++++ Page excerpt ++++

Today was the first day of class. One class lasted three hours and fifteen minutes. It’s a bit brutal but perhaps it’s the only way to fit a full term in less than a month. Day one was quite straightforward and gave a nice sense of the diversity of the class (mixed first year, second year and exchange students).
Over the past week, I’ve explored a bit. I went to an ex-pat bar to watch what was scheduled to be the BCS national championship game. Though #1 played #2, I think it’s safe to say that the top two teams in the nation were not playing one another that day. I’ll allow other bloggers to dissect the BCS though. The bar was packed with expats and though it was expensive by what I’ve set as my Shanghai standards, I got a nice meal and a few beers for just over twenty bucks. I’ll admit that I needed a full meal as I’d been living off of clementines, toast and lamb pitas from my favorite street food guy. While my neighborhood is full of great looking restaurants, I don’t think saying hello and thank you in mandarin will necessarily get me what I want. I’ll get there though.
The highlight of my week was a visit to the newly opened Power Station of Art. Formerly a functioning electric power station, the place had a great layout, incredibly eclectic exhibits (some not to my liking) and a nice view of the Shanghai Expo. My absolute favorite exhibit was a video called “The Way Things Go.” A thirty-minute Rube Goldberg style sequence using water, fire and various other chemical reactions, the video was mesmerizing. I found a shorter version online and definitely recommend you take a look if you like that sort of thing. The artists are Peter Fischli and David Weiss of Switzerland.
Still, my favorite spectacle of Shanghai (better than the massive grocery store selling pig snouts and cleaned by mini floor Zambonis) is the metro. While I’m not fond of the nail clipping, spitting, nose picking and snot rocketing I’ve observed, the efficiency amazes me. Boarding an empty train at rush hour is like a professional musical chairs match. Once the doors open, all seats are filled within a second and dismayed slowpokes skid to a halt in front of the seats they didn’t quite claim. Just yesterday I witnessed a brief but serious footrace between two old ladies when a seat opened up. Nobody vacated a seat for the loser but maybe that’s a cultural thing I’ll learn sooner or later.

++++

*What the task requires:* According to the blog post about Shanghai, what kind of building was the Power Station of Art before it became a place for exhibits?

++++ The data ++++

DFT results

Ga3Al3N2As4 in P3m1 / MACE-MPA-0 (machine-learned potential) / elastic stiffness constant C44 29.70 GPa / Poisson's ratio (Voigt–Reuss–Hill average) 0.371 / empirically estimated Vickers hardness 3.268 GPa / polycrystalline P-wave velocity 4.886 km/s / polycrystalline shear wave velocity 2.213 km/s / Debye temperature from elastic constants 276.7 K
Ga5As4Sb in I-4m2 / PBEsol / elastic stiffness constant C44 49.73 GPa / Poisson's ratio (Voigt–Reuss–Hill average) 0.246 / empirically estimated Vickers hardness 6.010 GPa / polycrystalline P-wave velocity 4.687 km/s / polycrystalline shear wave velocity 2.722 km/s / Debye temperature from elastic constants 312.6 K
In₃B₂NAs₄ in R3m / MACE-MPA-0 (machine-learned potential) / elastic stiffness constant C44 20.81 GPa / Poisson's ratio (Voigt–Reuss–Hill average) 0.349 / empirically estimated Vickers hardness 3.188 GPa / polycrystalline P-wave velocity 4.042 km/s / polycrystalline shear wave velocity 1.946 km/s / Debye temperature from elastic constants 239.0 K
CdHg2Zn2S5 in R3m / PET-MAD-S 1.6 (machine-learned potential) / elastic stiffness constant C44 16.41 GPa / Poisson's ratio (Voigt–Reuss–Hill average) 0.363 / polycrystalline P-wave velocity 3.890 km/s / polycrystalline shear wave velocity 1.806 km/s / Debye temperature from elastic constants 212.3 K
HfTa₂Nb₃C₆ in P4mm / PET-MAD-S 1.6 (machine-learned potential) / elastic stiffness constant C44 107.5 GPa / Poisson's ratio (Voigt–Reuss–Hill average) 0.243 / polycrystalline P-wave velocity 6.482 km/s / polycrystalline shear wave velocity 3.775 km/s / Debye temperature from elastic constants 554.1 K
Ag₈SF₆ in R3̄ / PBEsol / elastic stiffness constant C44 11.99 GPa / Poisson's ratio (Voigt–Reuss–Hill average) 0.447 / polycrystalline P-wave velocity 3.443 km/s / polycrystalline shear wave velocity 1.063 km/s / Debye temperature from elastic constants 144.5 K
ZrPt₂Zn in P4/mmm / SevenNet-0 (machine-learned potential) / elastic stiffness constant C44 62.30 GPa / Poisson's ratio (Voigt–Reuss–Hill average) 0.387 / polycrystalline P-wave velocity 4.375 km/s / polycrystalline shear wave velocity 1.881 km/s / Debye temperature from elastic constants 247.7 K
half-Heusler MgPtSn / HSE12 / elastic stiffness constant C44 35.48 GPa / Poisson's ratio (Voigt–Reuss–Hill average) 0.348 / polycrystalline P-wave velocity 4.053 km/s / polycrystalline shear wave velocity 1.954 km/s / Debye temperature from elastic constants 238.1 K
KB₂SbO₆ in R3̄ / SevenNet-l3i5 (machine-learned potential) / elastic stiffness constant C44 18.21 GPa / Poisson's ratio (Voigt–Reuss–Hill average) 0.248 / polycrystalline P-wave velocity 5.345 km/s / polycrystalline shear wave velocity 3.095 km/s / Debye temperature from elastic constants 434.5 K
TiW4 in I4/m / EAM (force field) / elastic stiffness constant C44 140.0 GPa / Poisson's ratio (Voigt–Reuss–Hill average) 0.277 / polycrystalline P-wave velocity 5.099 km/s / polycrystalline shear wave velocity 2.834 km/s / Debye temperature from elastic constants 371.5 K
Ti₄ZnInP₂ in P6̄m2 / MACE-MPA-0 (machine-learned potential) / elastic stiffness constant C44 77.33 GPa / Poisson's ratio (Voigt–Reuss–Hill average) 0.303 / polycrystalline P-wave velocity 5.628 km/s / polycrystalline shear wave velocity 2.994 km/s / Debye temperature from elastic constants 384.9 K
TiFe₄Au in F4̄3m / PBEsol (remark: doubtful) / elastic stiffness constant C44 125.0 GPa / highest phonon frequency at q = 0 for the cell used in the calculation 367.6 1/cm / largest atomic spin magnetic moment 1.837 μB / Poisson's ratio (Voigt–Reuss–Hill average) 0.278 / polycrystalline P-wave velocity 5.652 km/s / polycrystalline shear wave velocity 3.133 km/s
Ba₃GaO₅ in I4/mcm / MACE-MPA-0 (machine-learned potential) / elastic stiffness constant C44 17.30 GPa / Poisson's ratio (Voigt–Reuss–Hill average) 0.351 / polycrystalline P-wave velocity 3.949 km/s / polycrystalline shear wave velocity 1.891 km/s / Debye temperature from elastic constants 241.1 K
MgZrAg in P4/nmm / PET-OMat-S (machine-learned potential) / elastic stiffness constant C44 46.13 GPa / Poisson's ratio (Voigt–Reuss–Hill average) 0.284 / polycrystalline P-wave velocity 4.258 km/s / polycrystalline shear wave velocity 2.339 km/s / Debye temperature from elastic constants 282.5 K
CuHg₂GaS₄ in I4̄ / PBEsol / elastic stiffness constant C44 34.19 GPa / highest phonon frequency at q = 0 for the cell used in the calculation 337.5 1/cm / Poisson's ratio (Voigt–Reuss–Hill average) 0.349 / polycrystalline P-wave velocity 4.038 km/s / polycrystalline shear wave velocity 1.946 km/s / Debye temperature from elastic constants 234.2 K
Hf₂NbRu₂Cu in P4mm / PET-OMat-S (machine-learned potential) / elastic stiffness constant C44 76.41 GPa / Poisson's ratio (Voigt–Reuss–Hill average) 0.319 / polycrystalline P-wave velocity 4.835 km/s / polycrystalline shear wave velocity 2.494 km/s / Debye temperature from elastic constants 326.2 K
Cd₅ZnS₄Se₂ in P3m1 / PET-OMAD-S+D3(BJ) (machine-learned potential) / elastic stiffness constant C44 13.56 GPa / Poisson's ratio (Voigt–Reuss–Hill average) 0.384 / polycrystalline P-wave velocity 3.998 km/s / polycrystalline shear wave velocity 1.738 km/s / Debye temperature from elastic constants 202.2 K
TiNi₆Si₄ in P6̄m2 / PET-OMat-S (machine-learned potential) / elastic stiffness constant C44 89.60 GPa / Poisson's ratio (Voigt–Reuss–Hill average) 0.327 / polycrystalline P-wave velocity 6.552 km/s / polycrystalline shear wave velocity 3.320 km/s / Debye temperature from elastic constants 484.1 K
TaCo2Al in P4/mmm / PET-OMAD-S (machine-learned potential) / elastic stiffness constant C44 96.47 GPa / Poisson's ratio (Voigt–Reuss–Hill average) 0.311 / polycrystalline P-wave velocity 5.393 km/s / polycrystalline shear wave velocity 2.825 km/s / Debye temperature from elastic constants 405.7 K
SrAuCuGe2 in I-4m2 / PET-OMat-S (machine-learned potential) / elastic stiffness constant C44 18.64 GPa / Poisson's ratio (Voigt–Reuss–Hill average) 0.338 / polycrystalline P-wave velocity 3.486 km/s / polycrystalline shear wave velocity 1.726 km/s / Debye temperature from elastic constants 210.5 K
SrMg2Y in Fm-3m / HSE06 / elastic stiffness constant C44 30.41 GPa / Poisson's ratio (Voigt–Reuss–Hill average) 0.244 / polycrystalline P-wave velocity 4.374 km/s / polycrystalline shear wave velocity 2.545 km/s / Debye temperature from elastic constants 265.0 K
Mn₃Fe in Pm3̄m / PBEsol / elastic stiffness constant C44 209.9 GPa / Poisson's ratio (Voigt–Reuss–Hill average) 0.290 / polycrystalline P-wave velocity 7.610 km/s / polycrystalline shear wave velocity 4.141 km/s / Debye temperature from elastic constants 634.0 K
Mg2Cd2SSe3 in P3m1 / PET-MAD-S 1.6+D3(BJ) (machine-learned potential) / elastic stiffness constant C44 15.08 GPa / Poisson's ratio (Voigt–Reuss–Hill average) 0.356 / polycrystalline P-wave velocity 4.176 km/s / polycrystalline shear wave velocity 1.975 km/s / Debye temperature from elastic constants 222.7 K
Cd₂Sn₄Se₅Te in P3m1 / MACE-MPA-0 (machine-learned potential) / elastic stiffness constant C44 19.21 GPa / Poisson's ratio (Voigt–Reuss–Hill average) 0.344 / polycrystalline P-wave velocity 3.287 km/s / polycrystalline shear wave velocity 1.604 km/s / Debye temperature from elastic constants 178.3 K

++++

*Solution to the exercise:* It was a functioning electric power station.